I don't want to monopolize this list with a well-aired debate, so I'll make this my last post on the topic:

> you're ignoring the RDFa part of my proposal, which bears the semantic
> information. I wasn't proposing eliminating anything useful from the TEI
> scheme, just expressing it in an abstract way for use in more modern, and
> future technologies.

If you're not objecting to the more abstract goals of the TEI -- the development and documentation of ontologies for classifying textual features and metadata information related to humanities texts -- then I have no quarrel with that. We currently use XML because it's proved by far the most effective way to encode and manipulate that information. It's perfectly possible to express it all in many different ways, and the TEI expects that at some point in the future, XML will be superceded by something better; but most of us don't believe that is close, and in fact, as schema, query and transformation languages and tools keep getting better, XML is actually working better for us all the time. 

> In your example you reduce to the absurd the variability of legitimate but
> unlikely encodings in HTML for poetic lines.

I'm sure I don't. I've seen all of these particular renderings, and I've actually generated a two of the three myself, as part of serious projects.

> In TEI one can play even
> wilder games with the same material, because there are many more tags with
> almost the same meaning, plus looser attribute definitions, to play with:
> 
> <l>I wandered lonely as a cloud,</l>...
> <div type="stanza">I wandered lonely as a cloud,<lb/>...
> <div type="line">I wandered lonely as a cloud,</div>
> <ab type="line">I wandered lonely as a cloud,</ab>
> <seg type="line">I wandered lonely as a cloud,</seg>
> etc.

But the point is that in TEI, the <l> element is specifically documented as being for this purpose ("contains a single, possibly incomplete, line of verse"). Nothing can prevent a user from choosing to encode something in an alternative manner, but they would be departing from the Guidelines in doing that, and they would know that they were doing so (unless they hadn't bothered to consult the Guidelines). In HTML, there is no prescribed or recommended way of encoding a line of verse; we would all have to make up our own systems, or agree on a convention -- which is what the TEI is. Incidentally, Brett Zamir (IIRC) proposed a very straightforward way of serializing TEI as HTML5 using HTML5's custom data attributes; I believe this would be non-lossy and reversible. So if you want your TEI as HTML5, you can do that perfectly well. You could even encode it that way in the first place, but I believe that would be hard work because, unless you created a custom HTML5 schema to help you, you wouldn't have any of the prompts and helpful constraints the TEI XML schemas provide for the encoder.
 
> In TEI an <l> element may contain any one of 196 different types of other
> TEI elements, and may itself be contained by 53 different types of
> elements. I don't see how that is highly constrained as claimed.
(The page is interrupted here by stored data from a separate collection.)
Estimates, from a fitted model

Columns: ML-estimated enthalpy of formation [eV/atom]; ML-estimated atomic volume [Å³ per atom]; ML-estimated Debye temperature θ_D [K]; ML-estimated highest phonon frequency ω_max [cm⁻¹]; ML-estimated melting point [K]
aluminum telluride Al2Te -0.29, 26, 266, 370, 1176
silver hydride AgH 0.19, 11.3, 233, 1050, 696
Sr3B3Pb2ClO9 -2.59, 15.2, 306, 1336, 1438
silver europium chloride AgEuCl4 -1.81, 25, 166, 278, 801
K3Co2SbO6 (space group C2/m) -1.68, 14.3, 361, 633, 1429
O3Sn -1.18, 12.4, 402, 931, 1234
Ge3O4 (space group P42/mbc) -1.65, 13.7, 373, 766, 1059
SrMo3H2O8 -2.06, 10.9, 456, 1644, 1324
yttrium rhodium oxide YRhO3 (space group Pnma) -2.50, 11.3, 473, 644, 2056
C3N2 0.41, 11.4, 447, 1965, 573
TaInNi2 -0.26, 14.3, 241, 197, 1714
KSiAg8HO7 -0.87, 15.2, 194, 1201, 932
HPt 0.09, 8.8, 262, 739, 1032
Fe(HS)2 (space group P-3m1) -0.36, 14.4, 291, 2433, 812
scandium hydride ScH3 -0.52, 7.7, 708, 1573, 1218
potassium aluminum thallium fluoride K3Al3TlF13 -3.45, 13.9, 360, 634, 969
ZnSe6O13 -0.94, 14.2, 269, 882, 685
copper tin oxide Cu3Sn9O20 -1.68, 11.9, 454, 755, 1668
BaO14Re8 -1.66, 11.6, 413, 719, 1797
Hf-Mo compound Hf2Mo -0.13, 19.9, 218, 192, 2137
HfS2Cl12 -0.87, 28, 151, 539, 388
Cu2SO3 -0.92, 12.9, 291, 930, 869
Mg-Bi compound MgBi -0.27, 29, 159, 188, 745
PrBr2F -3.03, 25, 192, 323, 1021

That's precisely my point: TEI is huge, and one of the first things we do when starting a TEI project is to further constrain it so that it contains only what we need. We produce schemas and documents which are highly constrained, but which all (typically) conform to "tei_all", the big schema which includes everything.

> I think you must be misunderstanding the purpose of surface/zone markup.
>> The idea here is to be able to link areas on images (typically page-images
>> in a facsimile) to other aspects of markup; so, for example, one might
>> define a zone outlining a stanza in a poem, and link that to a
>> transcription of the poem encoded using <lg> and <l>. There are no
>> implications for rendering whatsoever.
>>
> 
> As I said before, we may use that information in the process of rendering
>> an online facsimile edition (for example); but all it's actually saying is:
>> here is a shape on the page-image, with an @xml:id.
>>
> 
> In that case I suggest that you rename the TEI Guidelines the TIEI (Text
> and Image encoding) Guidelines, since it now contains markup for images.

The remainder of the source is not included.